After some long thought about the systems issues, I think I've got a novel concept. Since there are to be multiple rooms, who gets to create a room? Just the admin? Logged in users? On most sites you have to suggest a new room name and wait a few days/weeks or else they are created for you based on marketing research.
As it turns out, in my implementation as it exists right now a room is nothing more than a tag on a message. Maybe that's all it should be. You want a room called 'Lesbian Buddhist secret agents from Norway'? Fine by me. All you have to do is go to a room by that name - and that act alone makes it exist. Rooms cease to exist when all their messages expire. This is actually pretty cool from an administration viewpoint. Rooms appear magically as they're needed, and they vanish when they stop being used.
Zero maintenance.
It's probably more of an academic exercise than anything else. There aren't enough people that actually hang out at the BADDCAFE to be much use here. Then again, I wasn't expecting 60,000 visitors the other day, and social communications ware is the kind of software I've always enjoyed doing. AJAX chat fits nicely into the portfolio and looks good on the resume if nothing else.

Good thing I got those sessions under control yesterday morning. Yesterday afternoon this site got hammered. It wasn't search engines, but the similiarity of requests is highly suspect. Over 60,000 unique sites requested my home page yesterday between noon and 2PM. None of them went any further. They all were redirected from my old site. Then just as suddenly, it all stopped. Hmmm. That's certainly strange.
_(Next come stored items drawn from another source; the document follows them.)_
GGA-PBEsol gives Pb₃NBi [Pm3̄m] (remark: doubtful) an electronic density of states near the Fermi level (within about 0.2 eV) of 0.477 states/eV per atom.
DFT-LDA gives C15 Zn₂Zr [Fd3̄m] an electronic density of states near the Fermi level (within about 0.2 eV) of 1.169 states/eV per atom.
GGA-PBE predicts that a two-dimensional structure of SnZrSe₂Te₂ (in-plane εxx = εyy = +3%) has an electronic density of states near the Fermi level (within about 0.2 eV) of 0.289 states/eV per atom, a total energy per atom referenced to zero strain of 14.71 meV per atom and an average in-plane stress (tensile positive) of 1.542 N/m.
GGA-PBE predicts that AgLi [P3m1] (+3% [112̄0] uniaxial strain) has an electronic density of states near the Fermi level (within about 0.2 eV) of 0.342 states/eV per atom and an average band velocity magnitude at EF of 9.478 10⁵ m/s.
r2SCAN+D3(BJ) predicts that AlGa₃N₃P [P3m1] (+0.75% biaxial strain parallel to (0001)) has an electronic density of states near the Fermi level (within about 0.2 eV) of 0.054 states/eV per atom.
r²SCAN gives NbW₂ZrC₄ [Pmm2] (under 5 GPa) an electronic density of states near the Fermi level (within about 0.2 eV) of 0.532 states/eV per atom.
GGA-PBE gives PtGeNi₂Si₄ [Pm] (cell parameters taken from PtPdNi₂Si₄) an electronic density of states near the Fermi level (within about 0.2 eV) of 0.442 states/eV per atom.
r2SCAN+SOC gives PtRu [P6̄m2] (-1.5% biaxial strain parallel to (112̄0)) an electronic density of states near the Fermi level (within about 0.2 eV) of 1.226 states/eV per atom and an average band velocity magnitude at EF of 3.673 10⁵ m/s.
PW91 predicts that Al₄PtVTi₂ [Pmmm] (under 4 GPa) has an electronic density of states near the Fermi level (within about 0.2 eV) of 0.627 states/eV per atom, a spin polarization near EF of 48.98 % and a max. atomic spin moment ms of 0.984 μ_B.
GGA-PBEsol predicts that 1T-rhodium ditelluride has an electronic density of states near the Fermi level (within about 0.2 eV) of 0.532 states/eV per atom and an average band velocity magnitude at EF of 6.479 10⁵ m/s.
GGA-PBE predicts that NiAs-type BiPd (cell parameters taken from PdTe) has an electronic density of states near the Fermi level (within about 0.2 eV) of 0.429 states/eV per atom and an average band velocity magnitude at EF of 8.995 10⁵ m/s.
GFN1-xTB (tight binding) gives anti-CdI2-type dititanium monoxide [P3̄m1] an electronic density of states near the Fermi level (within about 0.2 eV) of 2.047 states/eV per atom and an average band velocity magnitude at EF of 0.810 10⁵ m/s.
optB88-vdW predicts that AlLaSi [I4₁md] (cell parameters taken from LaAlGe) (remark: doubtful) has an electronic density of states near the Fermi level (within about 0.2 eV) of 0.240 states/eV per atom.
GGA-PBEsol predicts that RuIr [R-3m] (+2.4% shear strain between [0001] and [1-100]) has an electronic density of states near the Fermi level (within about 0.2 eV) of 0.894 states/eV per atom, an average band velocity magnitude at EF of 7.016 10⁵ m/s, a total energy per atom referenced to zero strain of 5.629 meV per atom and a shear component of the stress tensor of 5.439 GPa.
PBE+D3 predicts that copper monoxide [P4₂/mmc] (+0.8% biaxial strain parallel to (001)) has an electronic density of states near the Fermi level (within about 0.2 eV) of 0.548 states/eV per atom and an average band velocity magnitude at EF of 3.019 10⁵ m/s.
DFT-LDA gives PdPt2Ni [Pmmm] an electronic density of states near the Fermi level (within about 0.2 eV) of 1.834 states/eV per atom, an average band velocity magnitude at EF of 2.678 10⁵ m/s, a spin polarization near EF of -6.73 % and a max. atomic spin moment ms of 0.148 μ_B.
r²SCAN predicts that tetragonal moly disilicide (+1.5% biaxial strain parallel to (110)) has an electronic density of states near the Fermi level (within about 0.2 eV) of 0.075 states/eV per atom.
GGA-PBEsol predicts that breithauptite (nickel monoantimonide) has an electronic density of states near the Fermi level (within about 0.2 eV) of 0.517 states/eV per atom, an average band velocity magnitude at EF of 6.580 10⁵ m/s, an isotropically averaged Drude plasma energy of 6.381 eV, an in-plane Drude plasma frequency of 6.564 eV, a Drude plasma energy ħω_p along the c axis of 5.999 eV and a ⟨ρλ⟩ (orientational average) of 9.697 10⁻¹⁶ Ω m².
DFT-LDA gives Pb₃Sn₂Si₃ [Pm] an electronic density of states near the Fermi level (within about 0.2 eV) of 0.339 states/eV per atom.
r²SCAN gives CrB-type calcium monosilicide (under 4 GPa) an electronic density of states near the Fermi level (within about 0.2 eV) of 0.377 states/eV per atom.
GGA-PBE gives MoReS₂Se₂ [P6̄m2] an electronic density of states near the Fermi level (within about 0.2 eV) of 0.462 states/eV per atom, a spin polarization near EF of 12.08 % and a max. atomic spin moment ms of 0.360 μ_B.
GGA-PBE gives PtPdSi₂ [P2₁/m] (cell parameters taken from PdNiSi₂) an electronic density of states near the Fermi level (within about 0.2 eV) of 0.265 states/eV per atom.
SCAN predicts that Al₃IrRu₄NbTi [Amm2] (-2.25% biaxial strain parallel to (100)) (remark: doubtful) has an electronic density of states near the Fermi level (within about 0.2 eV) of 0.360 states/eV per atom.
GGA-PBE predicts that Hf₄CO₃ [Pmmm] (cell parameters taken from Hf₄CN₃) has an electronic density of states near the Fermi level (within about 0.2 eV) of 0.424 states/eV per atom.
GGA-PBEsol gives Nb₃TaSi₃Ge [Pm] (+2.4% [001] uniaxial strain) an electronic density of states near the Fermi level (within about 0.2 eV) of 0.501 states/eV per atom, a total energy per atom referenced to zero strain of 3.404 meV per atom and a uniaxial stress (tension positive) of 1.366 GPa.
PBE+D2 predicts that Sn₃CdSe₄ [P4mm] (remark: doubtful) has an electronic density of states near the Fermi level (within about 0.2 eV) of 0.229 states/eV per atom.
r²SCAN predicts that Sn₂Ag₃Ni₃ [Pm] has an electronic density of states near the Fermi level (within about 0.2 eV) of 0.499 states/eV per atom.
GGA-PBE gives Ga₂NiPt [P4/mmm] an electronic density of states near the Fermi level (within about 0.2 eV) of 0.452 states/eV per atom.
rSCAN gives yttrium dicarbide [P6/mmm] (cell parameters taken from YB₂) an electronic density of states near the Fermi level (within about 0.2 eV) of 0.416 states/eV per atom.
r²SCAN predicts that BiPbLi [F4̄3m] has an electronic density of states near the Fermi level (within about 0.2 eV) of 0.200 states/eV per atom and an average band velocity magnitude at EF of 4.652 10⁵ m/s.
GGA-PBEsol predicts that B2 RuSc [Pm3̄m] (under 8 GPa) has an electronic density of states near the Fermi level (within about 0.2 eV) of 0.859 states/eV per atom, an average band velocity magnitude at EF of 5.443 10⁵ m/s and a m.p. of 2270 K. As measured, RuSc (CsCl type, Pm-3m) at ambient pressure has a melting point of 2210 °C.
GGA-PBEsol predicts that ZnMn [Pm3̄m] has an electronic density of states near the Fermi level (within about 0.2 eV) of 0.511 states/eV per atom, an average band velocity magnitude at EF of 3.078 10⁵ m/s, a spin polarization near EF of -49.76 % and a max. atomic spin moment ms of 2.798 μ_B. Measurements on Mn0.50Zn0.50 (alloy, β1, CsCl type, Pm-3m) find an ordered moment of 3.4 μB (for Mn, canted, total Mn moment, neutron diffraction).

DFT results

Compound	Space group	Case	Functional	Remark	Result	measured
Al3PdHf2	R-3m	-	GGA-PBEsol	-	density of states within about 0.2 eV of the Fermi energy 0.888 states/eV per atom; shear modulus (VRH average) 85.11 GPa; polycrystalline Young's modulus (Hill) 212.7 GPa; C11 254.0 GPa; C12 71.50 GPa; C13 88.56 GPa	-
LaRhSi	P4/nmm	-	GGA-PBEsol	-	density of states within about 0.2 eV of the Fermi energy 0.827 states/eV per atom; shear modulus (VRH average) 37.84 GPa; polycrystalline Young's modulus (Hill) 95.73 GPa; C11 159.6 GPa; C12 68.18 GPa; C13 45.91 GPa	-
ordered In0.75Al0.25P0.25Sb0.75	R3m	keeping the Ga3AlPSb3 lattice	rev-vdW-DF2	-	density of states within about 0.2 eV of the Fermi energy 0.036 states/eV per atom	-
Ru2TiSb	P4/mmm	-	HSE	-	density of states within about 0.2 eV of the Fermi energy 0.393 states/eV per atom; average electron speed at the Fermi level 4.156 10⁵ m/s	-
Al2IrRhBa	I-4m2	-	SG4	-	density of states within about 0.2 eV of the Fermi energy 0.272 states/eV per atom; shear modulus (VRH average) 42.95 GPa; polycrystalline Young's modulus (Hill) 108.8 GPa; C11 162.5 GPa; C12 64.59 GPa; C13 46.14 GPa	-
ZrIrCuZn	I-4m2	-	LDA	-	density of states within about 0.2 eV of the Fermi energy 0.487 states/eV per atom; average electron speed at the Fermi level 3.257 10⁵ m/s	-
GaMo6Ti	Amm2	-	r2SCAN+SOC	doubtful: the average over energy may be far from the value at the Fermi level itself, and can even change the other way	density of states within about 0.2 eV of the Fermi energy 0.780 states/eV per atom	-
PtV3Hf2	R-3m	ε_[0001] = +1.5%, uniaxial	HSE	-	density of states within about 0.2 eV of the Fermi energy 0.584 states/eV per atom; total energy per atom referenced to zero strain 2.761 meV per atom; uniaxial stress (+ tensile, − compressive) 3.736 GPa	-
Pt2W	Immm	ε_[100] = -1.5%, uniaxial	GGA-PBEsol	-	density of states within about 0.2 eV of the Fermi energy 0.541 states/eV per atom; average electron speed at the Fermi level 5.864 10⁵ m/s; total energy per atom referenced to zero strain 4.475 meV per atom; uniaxial stress (+ tensile, − compressive) -6.831 GPa	-
MoZrTa2C4	Pmmm	-	GGA-PBEsol	-	density of states within about 0.2 eV of the Fermi energy 0.349 states/eV per atom; shear modulus (VRH average) 209.3 GPa; polycrystalline Young's modulus (Hill) 514.8 GPa; ν (Hill average) 0.230; polycrystalline longitudinal elastic wave velocity vl 7.315 km s⁻¹; speed of sound (shear waves, polycrystal) 4.332 km s⁻¹	-
SnGeSi	P3m1	-	LDA	-	density of states within about 0.2 eV of the Fermi energy 0.044 states/eV per atom	-
VAgGe	P4/nmm	-	r2SCAN+D3(BJ)-ATM	-	density of states within about 0.2 eV of the Fermi energy 0.820 states/eV per atom	-
AuAgS2	C2/m	ε_[100] = +1%, uniaxial	r²SCAN	-	density of states within about 0.2 eV of the Fermi energy 0.090 states/eV per atom	-
Cr2Se3	R-3c	-	PBEsol+SOC	-	density of states within about 0.2 eV of the Fermi energy 0.131 states/eV per atom; maximum local spin moment 3.058 Bohr magnetons; largest absolute orbital contribution to an atom's magnetic moment 0.004 Bohr magnetons	Cr2Se3 (R-3): ordered moment = 2.6 μB (for Cr, 6.5 K, quoted from the magnetic structure study of Adachi et al.)
GaZn2LaGe	Imm2	-	PBEsol+D3(BJ)	-	density of states within about 0.2 eV of the Fermi energy 0.272 states/eV per atom	-
Nb3ZrC4	Pmmm	-	r²SCAN	-	density of states within about 0.2 eV of the Fermi energy 0.345 states/eV per atom	-
WVCN	P3m1	-	r²SCAN	-	density of states within about 0.2 eV of the Fermi energy 0.182 states/eV per atom; average electron speed at the Fermi level 2.804 10⁵ m/s; direction-averaged ωp 1.935 eV; intraband plasma energy for polarisation parallel to the basal plane 1.986 eV; bare c-axis plasma frequency ωp,c 1.829 eV; (ρλ)_avg over directions 40.67 10⁻¹⁶ Ω m²	-
Y2La3Mg	P4/mmm	ε_[110] = -0.75%, uniaxial	optB88-vdW	-	density of states within about 0.2 eV of the Fermi energy 1.470 states/eV per atom; total energy per atom referenced to zero strain 0.145 meV per atom; uniaxial stress (+ tensile, − compressive) -0.157 GPa	-
LuTaC2	R-3m	-	LDA (VWN)	-	density of states within about 0.2 eV of the Fermi energy 0.164 states/eV per atom; average electron speed at the Fermi level 5.368 10⁵ m/s	-
Pd4Se	P-421c	-1% (001) biaxial strain	r2SCAN+SOC	-	density of states within about 0.2 eV of the Fermi energy 0.460 states/eV per atom; total energy per atom referenced to zero strain 1.371 meV per atom; half-trace of the in-plane stress tensor (compression negative) -1.309 GPa	-
Ni2Si	Fm-3m	-	LAK	-	density of states within about 0.2 eV of the Fermi energy 0.689 states/eV per atom; average electron speed at the Fermi level 4.187 10⁵ m/s	-
Ir5Ni	P-6m2	-	GGA-PBEsol	-	density of states within about 0.2 eV of the Fermi energy 1.250 states/eV per atom; shear modulus (VRH average) 148.5 GPa; polycrystalline Young's modulus (Hill) 391.1 GPa; C11 621.8 GPa; C12 219.6 GPa; C13 227.5 GPa	-
ordered Sn0.125Si0.875	P3m1	-	GGA-PBEsol	-	density of states within about 0.2 eV of the Fermi energy 0.109 states/eV per atom	-
SnSTe	C2/m	+0.8% (100) biaxial strain	LDA	-	density of states within about 0.2 eV of the Fermi energy 0.305 states/eV per atom; total energy per atom referenced to zero strain 0.776 meV per atom; half-trace of the in-plane stress tensor (compression negative) 0.591 GPa	-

Simulation summary

Task: estimate the r2SCAN+rVV10 result for Ba6Pb2NF (Fm-3m).
Answer: electronic density of states at the Fermi level N(EF) 0.021 per eV per atom

Task: estimate the r2SCAN result for GaSn (Cmcm).
Answer: calculated band gap in the presence of spin-orbit coupling 0.00 eV

Task: estimate the r2SCAN+rVV10 result for FeC3O3S (P-1).
Answer: Bader volume averaged over Fe sites 9.8 Å^3, Bader volume averaged over C sites 10.4 Å^3, Bader volume averaged over O sites 19.2 Å^3 and Bader volume averaged over S sites 26.5 Å^3

Q: What does r2SCAN give for TaNi3Zn2 (P4/mmm)?
A: The C11 is 253 GPa, the C12 is 148 GPa, the C13 is 166 GPa, the C33 is 212 GPa, the C44 is 126 GPa and the C66 is 75.5 GPa.

Q: What does r2SCAN give for HfCu4Zn4 (I4/mmm)?
A: The Bader volume averaged over Hf sites is 13.4 Å^3, the Bader volume averaged over Cu sites is 13.9 Å^3 and the Bader volume averaged over Zn sites is 13.6 Å^3.

Q: What does r2SCAN give for Li8AuCd3 (Cm)?
A: The volume-specific absorption cross-section σ_abs/V of a small sphere in H₂O (400–700 nm) is 33 μm²/μm³ and the volume-specific absorption cross-section σ_abs/V of a small sphere in H₂O (700–1350 nm) is 2.0 μm²/μm³.

Q: What does r2SCAN+U give for Ba2VOF6 (Cc)?
A: The shear modulus is 30.0 GPa, the E is 77.5 GPa, the Poisson ratio is 0.29, the volumetric mass density is 4.96 g cm⁻³, the bulk modulus −V(∂P/∂V) is 62.3 GPa and the universal anisotropy is 0.22.

Q: What does r2SCAN give for LuCo4B4 (P42/nmc)?
A: The volume is 9 Å^3/atom.

Task: estimate the r2SCAN result for Hf3Ga (Cmcm).
Answer: Bader volume averaged over Hf sites 19.9 Å^3 and Bader volume averaged over Ga sites 22.4 Å^3

Q: What does HSE06 give for CH5N5O6PbS (P-1)?
A: The calculated minimum direct band gap is 4.12 eV, the calculated band gap in the presence of spin-orbit coupling is 3.97 eV and the calculated minimum vertical band gap in the presence of SOC is 4.10 eV.

Q: What does r2SCAN give for SrMg4Ir (Pmma)?
A: The ε2^inter(0.5 eV) is 103, the ε2^inter(0.75 eV) is 52, the ε2^inter(1 eV) is 31, the ε2^inter(1.25 eV) is 29, the ε2^inter(1.5 eV) is 18 and the ε2^inter(2 eV) is 11.

Q: What does r2SCAN give for LiPuO2(AsO4) (P-1)?
A: The hole mass mh at 4 degrees from [111] is 2.8 m₀ and the hole mass mh at 22 degrees from [1−10] is 41 m₀.

Task: estimate the r2SCAN result for Cu6AgSn (P-6m2).
Answer: volume-specific absorption cross-section σ_abs/V of a small sphere in H₂O (400–700 nm) 21 μm²/μm³ and volume-specific absorption cross-section σ_abs/V of a small sphere in H₂O (700–1350 nm) 2.1 μm²/μm³

Task: estimate the r2SCAN+U+rVV10 result for KAg2VBr6 (P1).
Answer: magnetic moment at the V site 1.88 μB

Task: estimate the r2SCAN result for Li2ZnPdF8 (Cmmm).
Answer: m*h,a 1.2 m₀, hole effective mass along [001] 3.3 m₀ and effective hole mass parallel to b 26 m₀

Q: What does r2SCAN give for YCuIn (P-62m)?
A: The average QTAIM charge of Y is 1.61 e, the average QTAIM charge of Cu is -1.08 e and the average QTAIM charge of In is -0.53 e.

Q: What does r2SCAN give for TiAgZn (P4/nmm)?
A: The unscreened Drude ħω_p is 3.99 eV, the lowest of the three principal unscreened plasma energies is 2.90 eV, the lowest plasmon energy is 11.98 eV, the plasmonic FOM (−Re ε/Im ε) at 633 nm is 0.30, the solar energy absorption of an opaque layer is 35 % and the luminous transmittance of a 10 nm thick film is 22 %.

Task: estimate the r2SCAN result for Ca5PdGa2 (I4/mcm).
Answer: N_3d(EF) of Ca in states/(eV·Ca atom) 0.48, N_4d(EF) of Pd in states/(eV·Pd atom) 0.10, N_4s(EF) of Ga in states/(eV·Ga atom) 0.035 and N_4p(EF) of Ga in states/(eV·Ga atom) 0.85

Q: What does r2SCAN give for Sc8C3OS4 (R-3m)?
A: The bulk resistivity times mean free path along the axis where the product is largest is 22.3 ×10⁻¹⁶ Ω m².

Task: estimate the r2SCAN result for VCoNiIr (Pmmm).
Answer: nearest-neighbour bond length d(Co–Ni) 2.56 Å and nearest-neighbour bond length d(V–Ir) 2.56 Å

Task: estimate the r2SCAN result for AcBiO4 (I41/a).
Answer: nearest-neighbour bond length d(Bi–O) 2.01 Å and nearest-neighbour bond length d(Ac–O) 2.58 Å

Q: What does r2SCAN+rVV10 give for Cs3Sn2Br7 (I4/mmm)?
A: The ΔE(VB1–VB2) is 0.42 eV.

Q: What does r2SCAN give for BiZr3F15 (P-1)?
A: The conduction-band effective mass is 11.00 m₀.

Task: estimate the r2SCAN result for VRhIrGa (I-4m2) (remark: metallic, and in good metals electrons carry most of the heat).
Answer: ratio of bulk modulus to shear modulus 2.60, longitudinal sound velocity vL 5.44 km s⁻¹, transverse wave speed cT 2.74 km s⁻¹, mean sound velocity vm 3.08 km s⁻¹, Debye temperature TD 383 K and theoretical minimum κL 1.1 W m-1 K-1

Task: estimate the r2SCAN+U+rVV10 result for CuC2O4·3H2O (Pcca).
Answer: calculated band gap 2.0 eV

Q: What does r2SCAN give for Ca2CuF6 (Cmce)?
A: The bulk elastic modulus is 86 GPa.

Task: estimate the r2SCAN result for VMo4Ir5 (P4/mmm).
Answer: N_3d(EF) of V in states/(eV·V atom) 1.33, N_4d(EF) of Mo in states/(eV·Mo atom) 0.57 and N_5d(EF) of Ir in states/(eV·Ir atom) 0.35

Q: What does r2SCAN give for Pd2PtAu9 (P4/mmm)?
A: The colour parameter L* is 78, the a* coordinate in CIELAB color space is 7, the b* (CIELAB color) is -1 and the C* is 7.

Q: What does r2SCAN+rVV10 give for C11H10N2 (P-1)?
A: The Bader volume averaged over C sites is 10.7 Å^3, the Bader volume averaged over H sites is 6.7 Å^3 and the Bader volume averaged over N sites is 13.7 Å^3.

Task: estimate the r2SCAN result for Cr3SnN (P-4m2).
Answer: Cr 3d orbital occupancy per atom 4.9, chromium 3d band centre (filled states only, Fermi level at zero) -2.40 eV, Sn 5s orbital occupancy per atom 1.4, tin 5s band centre (filled states only, Fermi level at zero) -8.64 eV, Sn 5p orbital occupancy per atom 3.1 and tin 5p band centre (filled states only, Fermi level at zero) -3.66 eV

Q: What does r2SCAN give for Cr5Rh6As (Immm)?
A: The maximum integrated spin magnetization within an atomic sphere is 2.94 μB.

Task: estimate the r2SCAN+U+rVV10 result for TlCr2Br6 (P-31m).
Answer: ΔEf -0.9 eV per atom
Within LAK + a wind-force scattering model, the vacancy-mediated Si self-diffusion jump in pentatungsten trisilicide (W$_{5}$Si$_{3}$) [I4/mcm] (3.33 Å jump between equivalent Si(8h) sites, fractional displacement (-0.16, -0.16, -0.5)) (remark: the same calculation in r2SCAN missed its lab check; its sign is often wrong in transition metals) is found to have a wind effective valence times resistivity, K, with the current parallel to the atomic jump (negative sign for a wind force along the electron flow) of 54 μΩ·cm.
Within r2SCAN + a wind-force scattering model, the hop of a single Nb impurity into an adjacent Al vacancy in aluminum (Al) [Fm$\bar{3}$m] (jump vector (0, 0.5, 0.5) in fractional coordinates, jump length 2.83 Å) (remark: this method missed its lab check) is found to have a wind effective valence times resistivity, K, with the current parallel to the atomic jump (negative sign for a wind force along the electron flow) of -1220 μΩ·cm.
The jump of one host Si atom into a neighboring Si vacancy in RhSi [Pnma] (3.09 Å jump with fractional vector 0, -1, 0) was studied in r2SCAN + a wind-force scattering model (remark: this method missed its lab check; may be far off, as the crystal has few carriers; its sign is often wrong in transition metals; the jump passes through an intermediate minimum), where its wind effective valence times resistivity, K, with the current parallel to the atomic jump (negative sign for a wind force along the electron flow) equals 61 μΩ·cm.
The vacancy-mediated Hf self-diffusion jump in AlHf [Cmcm] (jump vector (1, 0, 0) in fractional coordinates, jump length 3.25 Å) was studied in RPBE + a wind-force scattering model (remark: the same calculation in r2SCAN missed its lab check; its sign is often wrong in transition metals), where its wind effective valence times resistivity, K, with the current parallel to the atomic jump (negative sign for a wind force along the electron flow) equals 78 μΩ·cm.
The vacancy-mediated Al self-diffusion jump in Al$_{3}$Ni$_{5}$ [Cmmm] (migration between symmetry-equivalent Al sites at Wyckoff position 4j, jump length 3.31 Å, vector (0.5, 0.06, 0) in lattice coordinates, a < b setting) was studied in PBEsol + a wind-force scattering model (remark: the same calculation in r2SCAN missed its lab check; its sign is often wrong in transition metals), where its wind effective valence times resistivity, K, with the current parallel to the atomic jump (negative sign for a wind force along the electron flow) equals 78 μΩ·cm.
The hop of a single Ge impurity into an adjacent Nb vacancy in niobium (Nb) [Im$\bar{3}$m] (jump vector (0.5, 0.5, 0.5) in fractional coordinates, jump length 2.86 Å) was studied in RPBE + a wind-force scattering model (remark: the same calculation in r2SCAN missed its lab check; its sign is often wrong in transition metals), where its wind effective valence times resistivity, K, with the current parallel to the atomic jump (negative sign for a wind force along the electron flow) equals 74 μΩ·cm.
Within RPBE + a wind-force scattering model, the vacancy-mediated Al self-diffusion jump in Al$_{2}$La [Fd$\bar{3}$m] (jump vector (0, 0.25, 0.25) in fractional coordinates, jump length 2.88 Å) (remark: the same calculation in r2SCAN missed its lab check; may not be converged; its sign is often wrong in transition metals) is found to have a wind effective valence times resistivity, K, with the current parallel to the atomic jump (negative sign for a wind force along the electron flow) of -112 μΩ·cm.
Within r2SCAN + a wind-force scattering model, the vacancy-mediated Re self-diffusion jump in AlRe$_{2}$ [I4/mmm] (jump vector (0, 0, 0.34) in fractional coordinates, jump length 3.24 Å) (remark: this method missed its lab check; its sign is often wrong in transition metals) is found to have a wind effective valence times resistivity, K, with the current parallel to the atomic jump (negative sign for a wind force along the electron flow) of -734 μΩ·cm.
Within RPBE + a wind-force scattering model, the hop of a single Pd impurity into an adjacent Ru vacancy in ruthenium (Ru) [P6$_{3}$/mmc] (jump vector (0.33, 0.67, 0.5) in fractional coordinates, jump length 2.64 Å) (remark: the same calculation in r2SCAN missed its lab check; the calculated sign isn't robust; its sign is often wrong in transition metals) is found to have a wind effective valence times resistivity, K, with the current parallel to the atomic jump (negative sign for a wind force along the electron flow) of 11 μΩ·cm.
The hop of a single Hf impurity into an adjacent Rh vacancy in rhodium (Rh) [Fm$\bar{3}$m] (jump vector (0, 0.5, 0.5) in fractional coordinates, jump length 2.69 Å) was studied in LAK + a wind-force scattering model (remark: the same calculation in r2SCAN missed its lab check; its sign is often wrong in transition metals), where its wind effective valence times resistivity, K, with the current parallel to the atomic jump (negative sign for a wind force along the electron flow) equals 61 μΩ·cm.
The hop of a single Ga impurity into an adjacent Cu vacancy in copper (Cu) [Fm$\bar{3}$m] (jump vector (0, 0.5, 0.5) in fractional coordinates, jump length 2.53 Å) was studied in LAK + a wind-force scattering model (remark: the same calculation in r2SCAN missed its lab check), where its wind effective valence times resistivity, K, with the current parallel to the atomic jump (negative sign for a wind force along the electron flow) equals -198 μΩ·cm.
Within r2SCAN + a wind-force scattering model, the vacancy-mediated Ni self-diffusion jump in nickel monoaluminide (NiAl) [Pm$\bar{3}$m] (jump vector (1, 0, 0) in fractional coordinates, jump length 2.86 Å) (remark: this method missed its lab check; its sign is often wrong in transition metals) is found to have a wind effective valence times resistivity, K, with the current parallel to the atomic jump (negative sign for a wind force along the electron flow) of -150 μΩ·cm.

It wouldn't surprise me at all if it turned out to be a coordinated DOS attack on my site after my mentioning a vulnerability to overloading. Somebody trained a firehose of hacked drone sites at me. That's my suspicion anyway. I can't quite picture 60,000 visitors doing exactly the same thing under other circumstances unless my site was mentioned on a major news channel as a place to get a free Lexus or download videos of Catherine Zeta Jones having sex with Brad Pitt or something like that.